International Urban Legends: Canada

Oh, I’m sorry. You thought our little tour of the 50 states here in America was the end of our search for urban legends? Oh no, it was just the start. Today we head across the border into Canada in search of  urban legends in the Great White North.

And if none of them involve beer, I am going to be sorely disappointed.

Ogopogo

No, that’s not the name of the new boy band from Toronto. But if you want to see a lake monster and you don’t want to travel all the way over to Scotland’s Loch Ness – or you weren’t impressed with the American versions – there is an alternative.

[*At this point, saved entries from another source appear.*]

Q: What does BEEF-vdW give for the Ir-Ni-Cu-Al compound IrNi2CuAl4 (space group Pmm2)?
A: The electronic density of states near the Fermi level (within about 0.4 eV) is 0.331 states/eV per atom.

Task: estimate the PBEsol result for a neutral Mg-on-Ir antisite defect in Mg-Zr-Ir compound Mg3ZrIr4 (space group P4/mmm) (32-atom host supercell).
Answer: electronic density of states near the Fermi level (within about 0.4 eV) 0.328 states/eV per atom

Task: estimate the r2SCAN result for a neutral missing Al atom in V-Co-Al compound V2CoAl (space group I4/mmm) (32-site supercell, all Δμ = 0 relative to the elemental phases) (remark: doubtful: it includes the strain energy of another functional's geometry).
Answer: E_form 3.45 eV

Task: estimate the LDA result for the (0 1 0) surface plane of Ni-Ti compound NiTi (space group Pnma) (t_film = 8.1 Å) (remark: doubtful: it includes the strain energy of another functional's geometry).
Answer: surface energy γ 2.61 J/m^2

Q: What does r2SCAN give for the Nb-Co-Ni-Ag compound NbCo2Ni2Ag (space group Imm2) (remark: doubtful)?
A: The E_form is 0.00 eV/atom.

Task: estimate the LDA result for the (1 0 0) surface plane of barium ytterbium nickel oxide (BaYb2NiO5) (space group Immm) (t_film = 3.7 Å) (remark: doubtful: it includes the strain energy of another functional's geometry).
Answer: surface energy γ 1.29 J/m^2

Task: estimate the SOGGA11 result for the Hf-Ti-Bi compound HfTiBi (space group Pnma).
Answer: electronic density of states near the Fermi level (within about 0.4 eV) 0.818 states/eV per atom

Q: What does PBEsol give for a neutral Cd vacancy (site 2 of 4) in Cd4ZnS3Se2 (space group Cm) (30-atom cell, from the pure elements)?
A: The E_form is 3.36 eV.

Q: What does r²SCAN+SOC give for the (010) surface of SrAg2GaSn (space group Imm2) (6.7 Å film)?
A: The electron work function is 3.79 eV.

Task: estimate the HSE06 result for the Mg-Pd-In compound Mg4Pd3In (space group P4/mmm).
Answer: B_0 79 GPa

Q: What does PBEsol give for Cu2CdSiSe3Te (space group Cm)?
A: The lowest zone-centre optic mode frequency (negative when imaginary) is 42.29 cm-1.

Task: estimate the r2SCAN result for Na2CuCaYS4 (space group P-42m).
Answer: E_form -1.41 eV/atom

Task: estimate the MACE-MPA-0 (machine-learned potential) result for the (11-20) surface plane of Sr-Pt-Zn compound SrPtZn (space group P-6m2) (t_film = 10.8 Å).
Answer: surface energy γ 0.79 J/m^2

Q: What does r2SCAN give for scandium copper silver selenide (Sc3Cu2AgSe6) (space group P-31m)?
A: The E_form is -1.23 eV/atom.

Q: What does r2SCAN give for a neutral missing Si atom in Ti3Ta3C4Si2 (space group P-3m1) (48-atom host supercell)?
A: The electronic density of states near the Fermi level (within about 0.4 eV) is 0.346 states/eV per atom.

Task: estimate the PET-MAD-S 1.6 (machine-learned potential) result for Mo2As2P (space group Imm2).
Answer: E_form -0.34 eV/atom

Task: estimate the MACE-MPA-0 (machine-learned potential) result for a Hf substitutional on Zr (site 1 of 2) in zirconium titanium nitride (Zr3Ti2N5) (space group C2/m) (1-in-15 replacement).
Answer: energy of substitution -0.34 eV

Task: estimate the PBEsol result for ZnAlAsSe (space group R3m).
Answer: E_form -0.55 eV/atom

Q: What does r2SCAN give for the Fe-Ni-Ga compound Fe3NiGa12 (space group Amm2)?
A: The net spin moment is 0.12 Bohr magnetons per atom.

Task: estimate the r²SCAN+SOC result for the (0 0 1) surface plane of Sr-Ir-In compound SrIrIn2 (space group Cmcm) (t_film = 16.1 Å) (remark: doubtful: it includes the strain energy of another functional's geometry).
Answer: surface energy γ 0.94 J/m^2

Task: estimate the HSE06 result for an ultrathin sheet of silver molybdenum bromide (Ag2MoBr6) (space group R-3) (layer number N = 1) (remark: doubtful: it includes the strain energy of another functional's geometry).
Answer: E_form -0.62 eV/atom

Q: What does HSE06 give for a Cs substitutional on Ba in Ba-Au-Ag-Ga compound Ba2Au3AgGa4 (space group C222) (1-in-6 replacement)?
A: The electronic density of states near the Fermi level (within about 0.4 eV) is 0.446 states/eV per atom.

Q: What does optB88-vdW give for a neutral missing Nb atom (site 3 of 5) in Nb-W-Zn compound Nb14WZn (space group P4/mmm) (32-atom host supercell)?
A: The electronic density of states near the Fermi level (within about 0.4 eV) is 1.052 states/eV per atom.

Task: estimate the HSE12 result for the (1 0 0) surface plane of Ir-Sn compound Ir2Sn3 (space group C2/c) (t_film = 9.9 Å) (remark: doubtful: it includes the strain energy of another functional's geometry).
Answer: surface energy γ 1.11 J/m^2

Ogopogo swims Lake Okanagan in British Columbia, Canada

Unlike Cousin Nessie in Scotland, no one’s been able to snap a photo of Ogopogo. But here’s a neat looking statue of the critter.

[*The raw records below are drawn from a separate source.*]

* Ti4Ta4C7N [C2/m, no. 12], close dopant pair: r2SCAN+SOC (remark: doubtful: it includes the strain energy of another functional's geometry) interaction energy of the pair (negative for attraction) 0.118 eV
* Hf2Ge(101) surface [I4/mcm, no. 140], 10.2-Å-thick slab: PBEsol surface energy 2.20 J/m²
* FrSnTe3 [P-1, no. 2]: PBEsol (remark: doubtful: it relaxed to a cell whose proportions differ from the given one's by over 8%) hole mass (harmonic mean over directions) 0.794 m_e, shear modulus (Hill average) 4.68 GPa, Young's modulus (Hill average) 12.27 GPa, Poisson's ratio (Hill average) 0.312, longitudinal speed of sound in a polycrystal 1.724 km/s
* Ti5Cr3N8 [P4mm]: r2SCAN formation energy -1.51 eV per atom
* Au2GaSn2(010) surface [Cmc2_1, no. 36], 6.5-Å-thick slab: LDA (remark: doubtful: the k-mesh, or the interpolation on it, may be too coarse) work function 4.27 eV
* Ti3FeIr2(110) surface [P4/mmm, no. 123], 4.1-Å-thick slab: HSE06 (remark: doubtful: it includes the strain energy of another functional's geometry) surface energy 1.94 J/m²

British Columbia’s Lake Okanagan is long and narrow, and is on the same latitude, as Loch Ness. And like’s its Scottish cousin, this lake has a creature swimming within its depths.

Ogopogo’s first recorded sighting dates back to the 1870s and actually hit the newspapers before Nessie gained international fame. It is said to be a couple of feet in diameter and up to 20 feet in length. It has been described as similar to a log but also to a horse or a goat. (Depending on beer consumption, perhaps?)

One scientist theorizes that Ogopogo, and Nessie, are primitive whales. One thing is for sure, if you see them you’ll have a whale of a tale to tell your friends when you get back home.

 The White Lady

Seriously, this lady gets around. She showed up in several states during our tour of the U.S. and now here she is in Canada.

There is a forest in Eastern Canada called Parc des Laurentides. It takes about two hours to drive through it on Road 175 and all you will see is the road and the trees. There are no lights, no towns, no nothing. So when the sun dips below the horizon it gets dark. Real dark. The perfect setting for La Dame blanche (French for: The White Lady).

Somewhere along this road, legend says, a woman died in a car accident. Shortly after, drivers began reporting picking up a mysterious woman hitchhiker. She would hop in and hand over a paper with a street address and then disappear. A few drivers went on to the address and discovered it was where the White Lady’s parents still lived.